Pandas is a data analysis and manipulation library in Python that allows the user to read and work with different types of data. In order to store and manipulate data, Pandas uses DataFrames. DataFrames in pandas are two-dimensional mutable tabular structures, containing rows and columns much like a spreadsheet. In this article, we will be focusing on replacing multiple values in a DataFrame with Pandas along with some examples.
Also Read: How to Check if Pandas DataFrame is Empty (3 Ways)
Methods to Replace Multiple Values in a DataFrame
There are numerous ways in which we can replace multiple values in a DataFrame. In this section, we’ll look at three distinct methods of achieving this. Before we start working with DataFrames, we must make sure that Pandas is installed in our system. If not, we can easily install it in our system through the below command.
pip install pandas
Three different methods we’ll be looking at are as follows:
- Using replace() with dictionaries
- Using loc[] for conditional replacement of values
- Using regex
Now let’s understand these methods with examples.
Using replace() with dictionaries
The simplest way to replace data in a DataFrame is using the replace() method. Let us first understand its syntax.
Syntax:
DataFrame.replace(to_replace=None, value=_NoDefault.no_default, *, inplace=False, limit=None, regex=False)
- to_replace: A required argument specifying the value that you want to replace. It must already be present in the DataFrame.

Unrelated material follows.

{"compound": "Y3NiGa3Si2", "space_group": "P31m", "system": "neutral vacant silicon site (VSi), pure-element reservoirs, 27-atom supercell", "method": "r2SCAN meta-GGA", "formation energy [eV]": 1.23}
{"compound": "Sc6ZnSe5", "space_group": "C2/m", "system": "neutral vacant scandium site (VSc) (site 2 of 2), pure-element reservoirs, 36-atom supercell", "method": "HSE06 hybrid DFT", "remark": "doubtful: it includes the strain energy of another functional's geometry", "formation energy [eV]": 1.53}
{"compound": "NaTlS3", "space_group": "Cm", "system": "neutral vacant sodium site (VNa), pure-element reservoirs, 30-atom supercell", "method": "r2SCAN meta-GGA", "formation energy [eV]": 2.63}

- value: The alternate value that you want the original value to be replaced with. This is also a required argument
- inplace: An optional argument that specifies if DataFrame is modified in place.
- limit: Sets the maximum number the values that can be replaced in the DataFrame.

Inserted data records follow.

Simulation summary

HSEsol run on HgGaSbTe (R3m) finished: formation energy = -0.24 eV/atom
r2SCAN meta-GGA run on Y₄TaN₅ (I4) finished: resistivity at 300 K of a square wire 8 nm wide in r2SCAN = 39.8 μΩ cm
r2SCAN meta-GGA run on Au₄SnO₄ (P4₂/n) finished: volume = 17.1 Å³/atom
phonons at Γ and the response to a field (r2SCAN) run on LiSiS₂ (P2/m) finished: static permittivity, as AMSET was given it = 10.2, polar phonon's effective energy = 43 meV
HSE06+D3 run on Bi4Te5S (R-3m) finished: volume = 30.9 Å³/atom
r2SCAN meta-GGA run on GeO (P212121) finished: calculated least direct gap = 1.23 eV
AMSET (on r2SCAN's bands) run on Cu₂ZnSiTe₄ (I-4), wavelength: 630, thickness: 500, diameter: 5, bias: 0, gap: HSE06, bands: semilocal finished: mobility of electrons in the photodiode = 509.8 cm²/(V s), mobility of holes in the photodiode = 298.0 cm²/(V s)
r2SCAN meta-GGA run on Fe₁₃Ge₃ (Pm-3m) finished: formation energy = -0.03 eV/atom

- regex: Specifies if the value is a regular expression or not.
Now let’s use replace() in an example.
Example:
In order to replace values, we must first create a DataFrame.
import pandas as pd
sample = pd.DataFrame([
['Rashmi', 'OS', 45],
['Subbu', 'IT', 32],
['Jaya', 'ML', 43],
['Manu', 'AI', 50]],
columns = ['Name', 'Deparment', 'age'],
)
print(sample)
Our DataFrame is stored in sample and contains 3 columns which are assigned column names using the columns list.
Output:
This is our original, unmodified DataFrame. Now to modify its values we will use replace().
import pandas as pd
sample = pd.DataFrame([
['Rashmi', 'OS', 45],
['Subbu', 'IT', 32],
['Jaya', 'ML', 43],
['Manu', 'AI', 50]],
columns = ['Name', 'Deparment', 'age'],
)
updated_sample = sample.replace({'age': {45:40, 43:37},
'Name': {'Rashmi':'Megha', 'Jaya':'Jyoti'}})
print(updated_sample)
Here, we will update values by passing in dictionaries to the replace() method. We will store the modified DataFrame in updated_sample. We get the modified DataFrame by printing updated_sample.
Output:
Using loc[] for conditional replacement of values
If we want to replace values of a DataFrame based on certain conditions then we can use the loc[] attribute. It takes in the names of rows and columns respectively as indices and returns values from the DataFrame. We can set certain constraints or conditions while passing the rows and columns into loc.
Example:
import pandas as pd
sample = pd.DataFrame([
['Rashmi', 'OS', 45],
['Subbu', 'IT', 32],
['Jaya', 'ML', 43],
['Manu', 'AI', 50]],
columns = ['Name', 'Deparment', 'age'],
)
sample.loc[(sample.age < 45), 'age'] = 'N/A'
print(sample)
Here, we use the loc attribute on our DataFrame sample. We set a condition on the rows that the age must be less than 45 on the selected column, the column selected in this case is age. Once we have selected the values using loc, we assign a new value ‘N/A’ for all ages less than 45 in the age column.
Output:
Using Regex
Regex (Regular Expressions) is commonly used to define a search pattern using a specific sequence of characters. We can use a regex pattern to search for a particular data and modify it in the DataFrame.
Example:
import pandas as pd
sample = pd.DataFrame([
['Rashmi', 'OS', 45],
['Subbu', 'IT', 32],
['Jaya', 'ML', 43],
['Manu', 'AI', 50]],
columns=['Name', 'Department', 'Age']
)
# Replace all 'a's in the 'Name' column with '#'
sample['Name'] = sample['Name'].str.replace('[a-j]', '#', regex=True)
print(sample)
Here we use the regex [a-j] to indicate all characters between a to j including a but not j (only characters till i) should be replaced. The character they are replaced with is #. The parameter regex is set to True as we are using regular expressions.
Output:
Conclusion
Modifying a DataFrame is an essential skill to know when it comes to working with DataFrames in Pandas. In this article, we’ve explored three unique ways in which we can replace certain row and column values in a DataFrame using – the replace() function with dictionaries, using the loc attribute and using regex patterns for searching substrings. Understanding these methods will make data manipulation simpler and more efficient.